Tools & Materials
If that eyesore of an AC compressor or compost bin or neighbor spoils the view from your deck or patio, the solution may be as simple as setting up a wood privacy screen like the one here. These screens typically come in three- and four-panel configurations that stand on their own when partially folded, assuming there’s not too much wind. In turf, you can anchor them with edging spikes driven through attached angle brackets, but whenever the forecast calls for blustery conditions, it’s best to fold them up and stow them away until the wind settles down.
Whether you build a screen like the eucalyptus one shown or buy it ready-made, rot-resistant wood and rustproof fasteners are must-have materials. Then you only need to give the screen regular applications of a penetrating oil-based deck or fence finish to keep it looking its best. That’s not much to ask in return for what is sure to be many years of solid, view-enhancing service.

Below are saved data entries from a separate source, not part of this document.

Simulation summary

| crystal | space group | theory | remark | result |
|---|---|---|---|---|
| MnAlI3 | R-3 | r2SCAN+U+rVV10 | - | highest magnetic moment on any atom 4.62 Bohr magnetons; saturation magnetization 0.00 T; FM stabilisation energy against the most favourable competing order -3 meV per magnetic atom |
| Ti₂NiAg₂ | No. 139 | r2SCAN | the magnetic order is undecided | highest magnetic moment on any atom 0.64 Bohr magnetons; saturation magnetization 0.35 T; unsigned degree of spin polarisation at EF 36 %; FM stabilisation energy against the most favourable competing order 3 meV per magnetic atom |
| Fe₅Al₃ | No. 47 | r2SCAN | - | highest magnetic moment on any atom 2.75 Bohr magnetons; saturation magnetization 1.39 T; unsigned degree of spin polarisation at EF 23 %; FM stabilisation energy against the most favourable competing order 57.4 meV per magnetic atom |
| CoMnAl₂O₆ | No. 146 | r2SCAN+U | - | highest magnetic moment on any atom 2.66 Bohr magnetons; saturation magnetization 0.00 T; FM stabilisation energy against the most favourable competing order -1 meV per magnetic atom |
| K2NiAs2 | Cmcm | r2SCAN | the magnetic order is undecided | highest magnetic moment on any atom 0.14 Bohr magnetons; saturation magnetization 0.04 T; unsigned degree of spin polarisation at EF 49 % |
| K₃Cr₂V₂F₁₃ | No. 139 | r2SCAN | the magnetic order is undecided | highest magnetic moment on any atom 2.34 Bohr magnetons; saturation magnetization 0.00 T; unsigned degree of spin polarisation at EF 0.00 %; FM stabilisation energy against the most favourable competing order -9 meV per magnetic atom |
| Au₇SnRuSb₇F₄₈ | No. 1 | r2SCAN+rVV10 | the magnetic order is undecided | highest magnetic moment on any atom 2.98 Bohr magnetons; saturation magnetization 0.05 T; FM stabilisation energy against the most favourable competing order 0.0 meV per magnetic atom |
| Ni₅Pd₄ | No. 12 | r2SCAN | - | highest magnetic moment on any atom 1.04 Bohr magnetons; saturation magnetization 0.58 T; unsigned degree of spin polarisation at EF 67 %; FM stabilisation energy against the most favourable competing order 10 meV per magnetic atom |
| CoCd3 | I4/mmm | r2SCAN+rVV10 | - | highest magnetic moment on any atom 1.86 Bohr magnetons; saturation magnetization 0.00 T; unsigned degree of spin polarisation at EF 0.00 %; FM stabilisation energy against the most favourable competing order -5 meV per magnetic atom |
| SrCe₂O₂ | No. 139 | r2SCAN | the magnetic order is undecided | highest magnetic moment on any atom 0.98 Bohr magnetons |
| CoFe₅N₆ | No. 5 | r2SCAN | - | highest magnetic moment on any atom 3.08 Bohr magnetons; saturation magnetization 0.00 T; unsigned degree of spin polarisation at EF 0.00 % |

Shown: A folding lattice screen made of eucalyptus softens the rough stone wall looming over this patio.
Privacy Screen Overview
Use factory-made lattice panels to simplify construction.
Assemble the frames
Cut the ½-inch-thick rails and stiles to length for the frames according to the cut list. The curved top and bottom rails are made from one ½x6 piece, using a flexible wood strip to mark the curve and a jigsaw to make the cut. Dry-fit the parts on a flat surface, with the best-looking side of the board facedown, then fasten the parts using glue and clamps, and structural screws driven through the stiles and into the ends of the rails.
Rout the frame
Chuck a ½-inch rabbeting bit with a ball-bearing guide into a router and set the bit depth to the thickness of two lattice strips combined. Rabbet the inside edges of the frame’s stiles only. Next, reset the bit to the depth of one strip and rout the inside edges of the three rails.
Attach the lattice
Cut the lattice panel in half lengthwise and cut off sections to fit the rabbeted openings. Drop one large and one small panel into the rabbets of the appropriate frame openings, with the strips that run parallel to the rails facing down. Glue and staple the lattice strips to the rabbets. Repeat Steps 2 through 4 to make the two remaining panels.
Connect the Panels
Using a 3⁄16-inch bit, drill three 1½-inch-deep holes evenly spaced along the outside edge of one panel’s stile. Screw an eyebolt into each hole. Do the same with the stile of the adjoining panel, but locate the holes ¼ inch lower than those in the first stile, to overlap the bolts. Repeat for the adjoining stiles. Place a plastic washer between each pair of overlapping eyebolts, and join them with connector nuts and bolts.